> **What this exercise asks**
- 1) Which major trend does the Hacker News discussion name as an example of one that got very little coverage?
- 2) List all the topics of interest that the Hacker News discussion gives in parentheses after the words "Have gathered some background material on specific topics of interest to me".
- 3) Decide whether each of these statements agrees with the Hacker News discussion, answering yes or no and quoting the words that decide it: (a) HN is the right place to learn about a single topic in detail. (b) Keeping notes is of help. (c) The simplicity of HN's UI is refreshing.

> **Document excerpt**

□ □ □ □ □ □ □

In addition, when your particular technical niche comes up you can be assured of high quality discussion.
Yes! If you're going to spend time in unguided leisure reading, why not make it something interesting, and informative, instead of click-bait stuff that rots your mind. 8)
Like others, I most value HN for the discussions. They‘re civil, and there are often serious domain experts participating. I like how that exposes me to quite a breadth of knowledge and opinions.
In terms of learning, it‘s very much a breadth-first approach. You‘ll hear about plenty of topics and new developments (and thankfully not just from tech), but it‘s the wrong place if you want to learn about any one topic in detail.
Also, over time you‘ll figure out the various likes and dislikes of the „HN crowd“. Like any other community, we have our preferences and biases, our little squabbles and unspoken taboos, that do quite strongly influence the topics you‘ll find here amd the way they‘re discussed.
Hacker News has helped me learn to be a better programmer in mostly two ways:
1) Be enthusiastic and write honestly about what interests you. Keeping notes is helpful.
2) Hacker News is a community. The dialogue is mostly good for the topics I'm interested in. It is easier to do things and learn things when you listen to people.
Nowadays, I don't know. Not many things surprise me on here anymore. Some of it is surely just knowing more. But I do feel like HN "missed" some big developments. Crypto/blockchain is one example of a major trend that got very little coverage.
Learning through participation and active application of content is going to be higher than only observing propositional knowledge and feeling like you 'know' stuff.
Don't know that I've gained a lot of hard/useful knowledge necessarily, it's more an occasional source of interesting news and informed commentary, within the subset of interests HN revolves around. Have gathered some background material on specific topics of interest to me (HCI, workspaces, personal knowledge management).
I don't submit much or engage in discussion very often (this post being an exception, trying to move the consumption/creation needle a bit), but HN is an excellent resource. The simplicity of its UI and general model is refreshing, and the signal-to-noise ratio and quality of both contributors and moderation is very high.
There's also a zeitgeist aspect; I know if anything of significance happens within a range of interests, I'll likely hear about it here.
Overall though, HN is more a source of news and intellectual stimulation for me than a learning resource. It's an excellent and pretty unique one though, would miss it if it was gone.

□ □ □ □ □ □ □

> **Recorded information**
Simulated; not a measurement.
{"formula": "IrCuGa", "space_group": "P-6m2", "property": "orbital make-up of the electronic states", "method": {"name": "r²SCAN, with Löwdin's projections of the states", "program": "our DFT code", "known_error": "In our tests on 61 crystals, our DFT code and VASP agreed within 0.05 eV on a centre and 1 point on a share nine times in ten, but another choice of orbitals often changes a share by 10 to 60% of itself, and typically moves a centre by 0.1 eV, or by 0.3 for an early metal's d and 0.7 for a metal's p."}, "notes": ["Our DFT code projects the states on free atoms' orbitals, made orthogonal by Löwdin's method, and our own script averages over energy, so counts and shares are approximate.", "A shell's centre is the mean energy of the middle 80% of its filled states, over all its element's atoms, and its marks are the means around their 10% and 90% points. Its count includes its share of the bonds, so a formally empty shell has one too.", "Energies are from the Fermi level, and states are counted down to −12 eV, or −17 for Ga 4s and Ga 4p. A shell may have gaps between its marks, so its centre is a mean and needn't be a level. Weight in a distant band can pull a mark far out, and the centre too.", "Densities of states are of both spins, and are converged to about 5%, except beside narrow peaks and in dips. Those at the Fermi level are averaged over about 0.1 eV, so beside a steep edge they take in its tail.", "The rest of the states lies in shells that aren't named, such as most elements' outer s, or in no orbital, as between the atoms. Most metals' empty p shells aren't projected on, so their neighbours' counts and shares take in part of that weight.", "These states are calculated without spin–orbit coupling, which would split Ir 5d."], "values": {"filled_shells": {"Ir 5d": {"electrons_per_atom": 8.2, "centre_eV": -2.77, "lower_mark_eV": -5.6, "upper_mark_eV": -0.7}, "Cu 3d": {"electrons_per_atom": 9.7, "centre_eV": -3.26, "lower_mark_eV": -4.7, "upper_mark_eV": -1.6}, "Ga 4s": {"electrons_per_atom": 1.1, "centre_eV": -7.92, "lower_mark_eV": -10.4, "upper_mark_eV": -3.0}, "Ga 4p": {"electrons_per_atom": 2.4, "centre_eV": -4.62, "lower_mark_eV": -8.3, "upper_mark_eV": -1.5}}, "states_at_the_fermi_level_per_eV_per_atom": 0.31, "mean_states_per_eV_per_atom_in_ranges_from_the_fermi_level": {"−1.5 to 0 eV": 0.84, "−0.3 to 0 eV": 0.37, "0 to 0.3 eV": 0.3, "0 to 1.5 eV": 0.27}, "shares_at_the_fermi_level_percent": {"Ir 5d": 59, "Ga 4p": 18, "Cu 3d": 10, "Ga 4s": 3, "the rest": 10}, "states_at_the_fermi_level_per_eV_per_atom_of_its_element": {"Ir 5d": 0.54, "Cu 3d": 0.096, "Ga 4s": 0.028, "Ga 4p": 0.17}}, "structure": {"cell": {"a": 4.068, "c": 2.77}, "sites": [["Ir", "1a", 0, 0, 0], ["Cu", "1d", "1/3", "2/3", 0.5], ["Ga", "1f", "2/3", "1/3", 0.5]], "relaxed_in": "r²SCAN", "starting_structure": "a calculated one from the Alexandria database"}, "ground_state": {"method": "r²SCAN", "program": "our DFT code", "energy_above_hull_meV_per_atom": 108, "magnetic_order": "none"}, "notes_on_the_results": {"notes": ["Within 1.5 eV of the Fermi level the density of states, per eV and atom and averaged over about 0.1 eV, is highest (1.65) at −1.30 eV. It stays above half of that from −1.83 to −1.02 eV, which reaches beyond those 1.5 eV. Within 1.5 eV of the Fermi level it is lowest (0.24) at +1.45 eV.", "The remaining notes are on the crystal's structure and ground state.", "The crystal's relaxation began in space group P3m1 with 3 atoms in the primitive cell, and ended within 0.03 Å of the higher symmetry of space group P-6m2."]}, "run_times": {"this_property": ["Our DFT code, r²SCAN single point with density of states (3 atoms, 1,300 k-points, 8,664-point k-mesh for the density of states): 33 s on 4 vCPUs (Intel Xeon)."]}}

□ □ □ □ □ □ □

> **Task results**
- 1) Crypto/blockchain.

- 2) HCI, workspaces, personal knowledge management.

- 3)
(a) No: "it‘s the wrong place if you want to learn about any one topic in detail".
(b) Yes: "Keeping notes is helpful".
(c) Yes: "The simplicity of its UI and general model is refreshing".